■ **WORK TASK**
According to the text on spatial autocorrelation, which measure is given as an example of the tools most GIS provide for measuring the level of spatial autocorrelation?

■ **EXERCISE TEXT**
================================
Spatial Autocorrelation

A potential problem with data obtained for many wildlife studies is that they may have a spatial component. For example, the altitudes in neighbouring sampling units are likely to be similar. This can result in spatial autocorrelation which causes problems for statistical methods that make assumptions about the independence of residuals (a residual is the difference between an observed and a predicted value). Cliff and Ord (1973) define spatial autocorrelation as ‘If the presence of some quantity in a county (sampling unit) makes its presence in neighbouring counties (sampling units) more or less likely, we say that the phenomenon exhibits spatial autocorrelation‘. If there is spatial autocorrelation in data it will lead to a spatial correlation of residuals, for example positive residuals will tend to occur together. If spatial autocorrelation is present it will violate the assumption about the independence of residuals and call into question the validity of hypothesis testing. The main effect of such violations is that the Error SS (Sum of Squares) is underestimated (Davis, 1986 ) thus inflating the value of test statistic. An inflated test statistic increases the chance of a Type I error (Incorrect rejection of a Null Hypothesis). Most GIS provide tools to measure the level of spatial autocorrelation (e.g. Moran's I).
================================
■ **THE DATA**
Surrogate-model predictions

Fm-3m HfC(100) on I4/mmm TiGa3(112) was studied in estimated r2SCAN+rVV10, where its ideal work of separation equals 2.14 J/m^2.

Within estimated r2SCAN+rVV10, Pm-3m LiTl(110) on P21/m V2O5(001) (remark: this method failed a lab check: work of separation) is found to have an ideal work of separation of 1.96 J/m^2.

the PtTe(0001)/sodium nitrate (0001) interface was studied in estimated r2SCAN+rVV10 (remark: this method failed a lab check: work of separation), where its ideal work of separation equals 0.19 J/m^2.

Within estimated r2SCAN+rVV10, P-6m2 ZrTe(10-10) on Fm-3m Al(111) is found to have an ideal work of separation of 0.59 J/m^2.

Within estimated r2SCAN+rVV10, Fm-3m VH2(110) on P63/mcm Y5Ge3(0001) is found to have an ideal work of separation of 2.32 J/m^2.

Within estimated r2SCAN+rVV10, the Mo₃Ga(100)/calcium sulfate (010) interface (remark: this method failed a lab check: work of separation) is found to have an ideal work of separation of 0.87 J/m^2.

Within estimated r2SCAN+rVV10, the lead(100)/lanthanum bismuthide (100) interface is found to have an ideal work of separation of 0.83 J/m^2.

the Nb₂Se₃(10-1)/MgAu(110) interface was studied in estimated r2SCAN+rVV10, where its ideal work of separation equals 0.88 J/m^2.

the RbDyS₂(0001)/potassium trisulfide (110) interface was studied in estimated r2SCAN+rVV10, where its ideal work of separation equals 0.51 J/m^2.

the erbium arsenide (100)/InGaO₃(0001) interface was studied in estimated r2SCAN+rVV10 (remark: this method failed a lab check: work of separation), where its ideal work of separation equals 1.21 J/m^2.

Within estimated r2SCAN+rVV10, the platinum(II) sulfide (110)/CaSnF₆(11-20) interface is found to have an ideal work of separation of 0.46 J/m^2.

Within estimated r2SCAN+rVV10, the sodium(110)/lead zirconate (100) interface (remark: this method failed a lab check: work of separation) is found to have an ideal work of separation of 0.98 J/m^2.

Within estimated r2SCAN+rVV10, the disilicon dinitride oxide (010)/SrMg₂Sb₂(10-11) interface is found to have an ideal work of separation of 1.42 J/m^2.

the dinickel boride (211)/tungsten monoboride (001) interface was studied in estimated r2SCAN+rVV10, where its ideal work of separation equals 4.52 J/m^2.

Within estimated r2SCAN+rVV10, the LaPb₃(110)/Ba₃As₁₄(010) interface (remark: this method failed a lab check: work of separation) is found to have an ideal work of separation of 0.86 J/m^2.

Within estimated r2SCAN+rVV10, antimony(0001) in contact with hafnium silicate (101) (zircon structure) (remark: this method failed a lab check: a work of adhesion's change between two substrates) is found to have an ideal work of separation of 0.45 J/m^2.

P63/mmc TiSe(10-10) on I41/amd Sn(101) was studied in estimated r2SCAN+rVV10, where its ideal work of separation equals 0.91 J/m^2.

the fcc cobalt(100)/indium(001) interface was studied in estimated r2SCAN+rVV10, where its ideal work of separation equals 2.38 J/m^2.

the Y₃Ge₅(001)/magnesium(0001) interface was studied in estimated r2SCAN+rVV10, where its ideal work of separation equals 1.55 J/m^2.

the barium metasilicate (001)/lanthanum disilicate (001) interface was studied in estimated r2SCAN+rVV10, where its ideal work of separation equals 0.98 J/m^2.

the ThIr₅(10-10)/titanium(0001) interface was studied in estimated r2SCAN+rVV10, where its ideal work of separation equals 6.09 J/m^2.

Within estimated r2SCAN+rVV10, the manganese aluminum (001)/thallium bismuth sulfide (10-14) interface (remark: this method failed a lab check: work of separation) is found to have an ideal work of separation of 2.06 J/m^2.

the tantalum dioxide (101)/bismuth niobate (100) interface was studied in estimated r2SCAN+rVV10 (remark: this method failed a lab check: work of separation), where its ideal work of separation equals 2.11 J/m^2.

the LuMg(100)/germanium(100) interface was studied in estimated r2SCAN+rVV10 (remark: this method failed a lab check: work of separation), where its ideal work of separation equals 2.68 J/m^2.

Within estimated r2SCAN+rVV10, the LaMg₃(100)/SrPd₂(100) interface is found to have an ideal work of separation of 2.53 J/m^2.

Cmmm BiTi8O7(010) on Pmmn RuB2(001) was studied in estimated r2SCAN+rVV10, where its ideal work of separation equals 2.92 J/m^2.

the praseodymium hexaboride (111)/BaMoO₃(111) interface was studied in estimated r2SCAN+rVV10, where its ideal work of separation equals 2.99 J/m^2.

the HoRh(110)/magnesium antimonide (01-11) interface was studied in estimated r2SCAN+rVV10 (remark: this method failed a lab check: work of separation), where its ideal work of separation equals 1.57 J/m^2.

Within estimated r2SCAN+rVV10, the Mo₃Al₂C(110)/vanadium(110) interface is found to have an ideal work of separation of 4.44 J/m^2.

Within estimated r2SCAN+rVV10, the PdCoO₂(0001)/barium orthostannate (001) interface (remark: this method failed a lab check: work of separation) is found to have an ideal work of separation of 1.2 J/m^2.

the erbium arsenide (100)/lanthanum dihydride (111) interface was studied in estimated r2SCAN+rVV10, where its ideal work of separation equals 1.3 J/m^2.

the iridium oxide (110)/V₃S(110) interface was studied in estimated r2SCAN+rVV10, where its ideal work of separation equals 4.21 J/m^2.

Calculated results with some random noise added

Within approximate HSE06, Hf on Al's site next to Mg on Al's site in α-Al2O3 is found to have a binding energy for E_F pinned at the valence band's top of 0.02 eV.
The Zn_Si substitutional defect paired with substitutional Ge on the Si site at nearest-neighbour distance in c-Si was studied in approximate HSE06, where its fixed-charge binding energy for Ge_Si(0) + Zn_Si(0) → Ge_Si–Zn_Si(0) equals 0.52 eV.
Within approximate HSE06, the 1NN complex of Mg on the In sublattice with the Cd_In substitutional defect in zinc-blende InP is found to have a reaction energy gain for Cd_In(-1) + Mg_In(-1) + h⁺ → Cd_In–Mg_In(-1) of 0.08 eV.
Within approximate HSE06, a complex of substitutional silicon on the gallium sublattice and interstitial oxygen in crystalline InGaZnO4, with Ga and Zn ordered in rows is found to have a binding energy for E_F pinned at mid-gap of 0.26 eV.
Se substituting for As beside an O_As substitution in zinc-blende GaAs was studied in approximate HSE06 (remark: the host may rearrange around O_As–Se_As(0); the host may rearrange around O_As(-1)), where its complex binding energy with E_F at the conduction band's bottom equals 0.94 eV.
F at an O site beside C on the O site in monoclinic HfO2 (P21/c) was studied in approximate HSE06 (remark: C_O–F_O(+7) has rearranged away from the named sites; C_O–F_O(+7) may not be converged; the host may rearrange around C_O(+6); C_O(+6) may not be converged), where its binding energy (positive if they attract) (C_O(+6) + F_O(+1) → C_O–F_O(+7)) equals -0.85 eV.
Within approximate HSE06, the F_O-N_O pair in bixbyite In2O3 is found to have a binding energy of the +4 complex of -1.06 eV.
Within approximate HSE06, a complex of nitrogen on the selenium site and substitutional nitrogen on the selenium sublattice in 2H-WSe2 is found to have a pair binding energy at total charge 0 of 0.13 eV.
Within approximate HSE06, As on Si's site next to P on Ge's site in SiGe, ordered as zinc blende (the real alloy is random) (remark: As_Si–P_Ge can rearrange into a lower defect) is found to have a binding energy (positive if they attract) (Fermi level at the conduction band's bottom) of 0.23 eV.
A nearest-neighbor pair of arsenic substituting for tellurium and substitutional silver on the cadmium sublattice in zinc-blende CdTe was studied in approximate HSE06 (remark: the host may rearrange around As_Te(+1)), where its Fermi-level-dependent binding energy at the valence band's top equals 0.52 eV.
A single Ti atom replacing Zr with a single O vacancy as its nearest neighbour in monoclinic ZrO2 was studied in approximate HSE06 (remark: the host may rearrange around Ti_Zr(+2)), where its pair binding energy for a Fermi level at the host's own trapped hole's level equals 0.17 eV.
A Ga atom occupying a Hf site paired with W in place of one Hf atom in Hf0.5Zr0.5O2 in hafnia's polar orthorhombic form, with Hf and Zr in alternate (001) planes was studied in approximate HSE06 (remark: a level of Ga_Hf–W_Hf may be missing), where its binding energy (positive if they attract) (Ga_Hf(-1) + W_Hf(0) → Ga_Hf–W_Hf(-1)) equals -0.28 eV.
Substitutional Si on the Ga sublattice paired with a H_i interstitial in wurtzite GaN was studied in approximate HSE06, where its E_B (neutral) equals 1.62 eV.
A nearest-neighbor pair of the O vacancy and P at a Si site in low quartz (SiO2) was studied in approximate HSE06 (remark: P_Si–v_O(+3) may not be converged), where its binding energy (positive if they attract) (P_Si(+1) + v_O(+2) → P_Si–v_O(+3)) equals -2.45 eV.
Within approximate HSE06, C on As's site next to Si on As's site in zinc-blende BAs is found to have a neutral-state association energy of -0.56 eV.
A vacant O site next to a V_O vacancy in wurtzite BeO (P63mc) was studied in approximate HSE06, where its fixed-charge binding energy for v_O(-2) + v_O(0) → v_O–v_O(-2) equals 1.34 eV.
Within approximate HSE06, O on N's site next to a vacancy of B in h-BN (remark: v_B can rearrange into a lower defect) is found to have a binding energy (positive if they attract) (between neutral defects) of 6.41 eV.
Estimated by a model fitted to DFT

| Compound | Theory | Remark | Result |
|---|---|---|---|
| Ru (10-10) on a monoclinic BiVO4 (010) substrate | estimated r²SCAN+rVV10 | this method failed a lab check: work of separation | work per unit area to separate the interface into two free surfaces 1.45 J m⁻² |
| Im-3m V(100) on P63/mmc Ti(10-10) | estimated r²SCAN+rVV10 | - | work per unit area to separate the interface into two free surfaces 4.44 J m⁻² |
| Ni3Si (111) on a Fe2O3 (0001) substrate | estimated r²SCAN+rVV10 | this method failed a lab check: work of separation | work per unit area to separate the interface into two free surfaces 1.92 J m⁻² |
| IrGe4 (0001) on a Pa (110) substrate | estimated r²SCAN+rVV10 | - | work per unit area to separate the interface into two free surfaces 3.42 J m⁻² |
| Tb (10-10) on a WO3 (001) substrate | estimated r²SCAN+rVV10 | this method failed a lab check: work of separation | work per unit area to separate the interface into two free surfaces 4.06 J m⁻² |
| Li2S (110) on a BeO (10-10) substrate | estimated r²SCAN+rVV10 | - | work per unit area to separate the interface into two free surfaces 0.51 J m⁻² |
| Mo (110) on a SiSe2 (100) substrate | estimated r²SCAN+rVV10 | this method failed a lab check: work of separation | work per unit area to separate the interface into two free surfaces 2.45 J m⁻² |
| Mo2N (101) on a W2C (010) substrate | estimated r²SCAN+rVV10 | - | work per unit area to separate the interface into two free surfaces 5.46 J m⁻² |
| LaCuOSe (102) on a Sr3Sn2O7 (100) substrate | estimated r²SCAN+rVV10 | - | work per unit area to separate the interface into two free surfaces 1.07 J m⁻² |
| Cu (111) on a CaZnF4 (101) substrate | estimated r²SCAN+rVV10 | this method failed a lab check: work of separation | work per unit area to separate the interface into two free surfaces 0.77 J m⁻² |
| P4/nmm Bi2OS2(001) on F-43m CdSe(100) | estimated r²SCAN+rVV10 | - | work per unit area to separate the interface into two free surfaces 0.32 J m⁻² |
| NdGa2 (0001) on a Ru (10-11) substrate | estimated r²SCAN+rVV10 | - | work per unit area to separate the interface into two free surfaces 4.16 J m⁻² |
| CaSO4 (001) on a ZrGeO4 (112) substrate | estimated r²SCAN+rVV10 | - | work per unit area to separate the interface into two free surfaces 0.92 J m⁻² |
| film of Li (110) on Si-terminated X1 oxyorthosilicate-type La2SiO5 (010) | estimated r²SCAN+rVV10 | this method failed a lab check: a work of adhesion's change between two substrates | reversible work per unit area to separate the interface into two free surfaces 1.03 J m⁻² |
| CoB (001) on an YNi2 (100) substrate | estimated r²SCAN+rVV10 | - | work per unit area to separate the interface into two free surfaces 4.09 J m⁻² |
| SrPd2 (100) on a PdGa (100) substrate | estimated r²SCAN+rVV10 | - | work per unit area to separate the interface into two free surfaces 2.36 J m⁻² |
| NbO (100) on a CuMnAs (001) substrate | estimated r²SCAN+rVV10 | - | work per unit area to separate the interface into two free surfaces 3.26 J m⁻² |
| NbIr (101) on a ZrSi2 (010) substrate | estimated r²SCAN+rVV10 | - | work per unit area to separate the interface into two free surfaces 4.55 J m⁻² |
| P4/mmm CoPt(100) on P-3m1 CaCd2As2(0001) | estimated r²SCAN+rVV10 | this method failed a lab check: work of separation | work per unit area to separate the interface into two free surfaces 2.27 J m⁻² |
| film of Hf (0001) on β-YF3-type YF3 (010) | estimated r²SCAN+rVV10 | this method failed a lab check: a work of adhesion's change between two substrates | reversible work per unit area to separate the interface into two free surfaces 0.8 J m⁻² |
| film of CoAl (110) on TiO2 (100) (rutile type) | estimated r²SCAN+rVV10 | this method failed a lab check: a work of adhesion's change between two substrates | reversible work per unit area to separate the interface into two free surfaces 1.25 J m⁻² |
| F-43m GaAs(100) on P4/nmm PrSF(001) | estimated r²SCAN+rVV10 | - | work per unit area to separate the interface into two free surfaces 0.94 J m⁻² |
| CaMg2Bi2 (0001) on an AgLaOS (102) substrate | estimated r²SCAN+rVV10 | - | work per unit area to separate the interface into two free surfaces 1.05 J m⁻² |
| LuRh2 (110) on a Cu (110) substrate | estimated r²SCAN+rVV10 | - | work per unit area to separate the interface into two free surfaces 4.19 J m⁻² |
================================
■ **EXERCISE RESULT**
Moran's I